The catalytic conversion of biomass-derived carbohydrates to value-added chemicals, such as 5-hydroxymethylfurfural, levulinic acid, and formic acid, is a commercially important reaction and requires the use of both Lewis and Bronsted acids. Multifunctional ionic liquids (ILs) with both types of acidity show promise as useful catalysts as well as solvents for one-pot glucose conversion to value-added chemicals. In this study, a series of chlorometallate ILs were synthesized and characterized, and their catalytic activity towards glucose conversion was investigated. The structure-activity relationship of chlorometallate ILs was investigated by qualitative comparison of their structural parameters obtained using density functional theory and catalytic activity studies.

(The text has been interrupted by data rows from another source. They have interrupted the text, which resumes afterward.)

With DFT-LDA, we obtain for Bi2 Ca3 In6 Sb1 (C2/m) a formation energy of -0.5 eV per atom.
With LAK, we obtain for C1 S2 Se1 Y4 (P2/m) (remark: doubtful: it includes the strain energy of another functional's geometry) a formation energy of -1.8 eV per atom.
With SCAN, we obtain for Cu1 Mo1 Ti1 (P4/nmm) (remark: doubtful: it includes the strain energy of another functional's geometry) a formation energy of -0.2 eV per atom.
With GGA-PBEsol, we obtain for In5 Ir4 Mg3 (P4̄3m) a formation energy of -0.2 eV per atom.
With LAK, we obtain for Ga3 Ni2 Sr1 (P6/mmm) a formation energy of -0.4 eV per atom.
Calculations on Ga2 In3 P2 Sb3 (R3m) with r²SCAN yield a formation energy of -0.2 eV per atom.
Calculations on Cd1 Mg2 S1 Se3 Zn1 (Cm) with r2SCAN+D3(BJ) yield a formation energy of -1.2 eV per atom.
Calculations on Mg2 Pd1 Pt1 (Cmmm) with GGA-PBEsol yield a formation energy of -0.8 eV per atom.
With SevenNet-0 (machine-learned potential), we obtain for B2 O4 S1 Se1 Y2 (Cm) a formation energy of -2.5 eV per atom.
With PET-OMat-S (machine-learned potential), we obtain for Hf1 Ni2 Pt4 Zr1 (I4/mmm) a formation energy of -0.9 eV per atom.
Calculations on Nb1 Si1 (Cmcm) with r²SCAN yield a formation energy of -0.6 eV per atom.
Calculations on Zn2Ge2P3Sb (C2) with HSE yield a formation energy of -0.2 eV per atom.
Calculations on ScHfZnIn (P4mm) with rev-vdW-DF2 yield a formation energy of -0.3 eV per atom.
With PET-OMat-S (machine-learned potential), we obtain for Mo1 Nb3 Ru2 (Cmmm) a formation energy of -0.2 eV per atom.
Calculations on Cl6 In2 Mg1 Pb1 (R3) with WC (remark: doubtful: it includes the strain energy of another functional's geometry) yield a formation energy of -1.2 eV per atom.
With GGA-PBEsol, we obtain for Co1 Ge2 Ni1 Si2 (R3m) a formation energy of -0.4 eV per atom.
Calculations on Ag6Ga (C2/m) with rev-vdW-DF2 (remark: doubtful: it includes the strain energy of another functional's geometry) yield a formation energy of 0.0 eV per atom.
With SCAN, we obtain for Al2 Ba1 Mg6 (P4/mmm) a formation energy of -0.1 eV per atom.
With HSE, we obtain for Ba1 S1 (P6₃/mmc) (remark: doubtful: it includes the strain energy of another functional's geometry) a formation energy of -2.2 eV per atom. As measured, Ba1 S1 (Fm-3m) has a formation enthalpy of -111.2 kcal/mol (291 K).
With DFT-LDA, we obtain for Pb3O4 (P21/c) a formation energy of -1.2 eV per atom. Measurements on Pb3O4 (tetragonal, P42/mbc) find a formation enthalpy of -734.7 kJ/mol (298 K).
Calculations on NaAgF2 (R-3m) with DFT-LDA yield a formation energy of -1.9 eV per atom.
Calculations on La3LuLi4O4 (I4mm) with GGA-PBEsol yield a formation energy of -1.9 eV per atom.
With HSE, we obtain for Fe1 Ga2 (Fddd) a formation energy of 0.4 eV per atom.
With PET-OMat-S (machine-learned potential), we obtain for Ge1 Si1 Ta1 (P3₂12) a formation energy of -0.3 eV per atom.
With DFT-LDA, we obtain for Ca1 O6 W1 Zn2 (R3) (remark: doubtful: it includes the strain energy of another functional's geometry) a formation energy of -2.4 eV per atom.
Calculations on Au4 Cs3 Rb1 (Pm3̄m) with r2SCAN-L yield a formation energy of -0.4 eV per atom.
With rVV10, we obtain for Cd1 I6 Pb2 (C2/m) a formation energy of -1.0 eV per atom.
Calculations on Ge2 Ta1 V2 Zr1 (P4mm) with LAK (remark: doubtful: it includes the strain energy of another functional's geometry) yield a formation energy of -0.5 eV per atom.
Calculations on Ag1 Al1 Y1 (P6₃/mmc) with OFR2 yield a formation energy of -0.4 eV per atom.
Calculations on MgGeP2 (I-42d) with optB88-vdW (remark: doubtful: it includes the strain energy of another functional's geometry) yield a formation energy of -0.4 eV per atom.
Calculations on Ag4 Au1 Ni1 (P4/mmm) with r2SCAN+rVV10 yield a formation energy of 0.1 eV per atom.
Calculations on ZrTiSi2O8 (C222) with r2SCAN+D3(BJ)-ATM yield a formation energy of -3.1 eV per atom.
Task: estimate the PBEsol+SOC result for a (110)-oriented surface of CrMnIrSi (space group F-43m, cubic) (4.1 Å film).
Answer: calculated band gap 0.00 eV

Q: What does GGA-PBEsol give for a neutral zinc vacancy in YZnGa2 (space group P4/mmm, tetragonal) (32-atom cell)?
A: The electronic density of states near the Fermi level (within about 0.4 eV) is 0.389 states/eV per atom.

The acidity and basicity of these ILs were correlated with theoretically estimated parameters such as electrostatic surface potential maxima and minima, average local surface ionization energy, Fukui functions, and stabilization energy. Metal atoms showed a significant effect in controlling both the Lewis and Bronsted acidity of these ILs by withdrawing electron density from the cationic counterpart. Fukui function values showed the presence of significant amount of Lewis basicity in the metal halide-containing anionic part of the ILs. The ZnCl3-containing IL with highest electrostatic surface potential maxima, representing more electron-deficient region in the cationic part of the IL, was found to be highly Lewis acidic. Furthermore, it showed maximum catalytic activity in glucose conversion resulting in yields of 13.4%, 23.8%, and 67.1% of 5-hydroxymethyl furfural (HMF), levulinic acid (LA), and formic acid (FA), respectively. Hence, Lewis acidity was found to be the controlling parameter for glucose conversion to value-added chemicals. These multifunctional chlorometallate ILs were found to be recyclable with no loss of metal chloride from the anion of the ILs.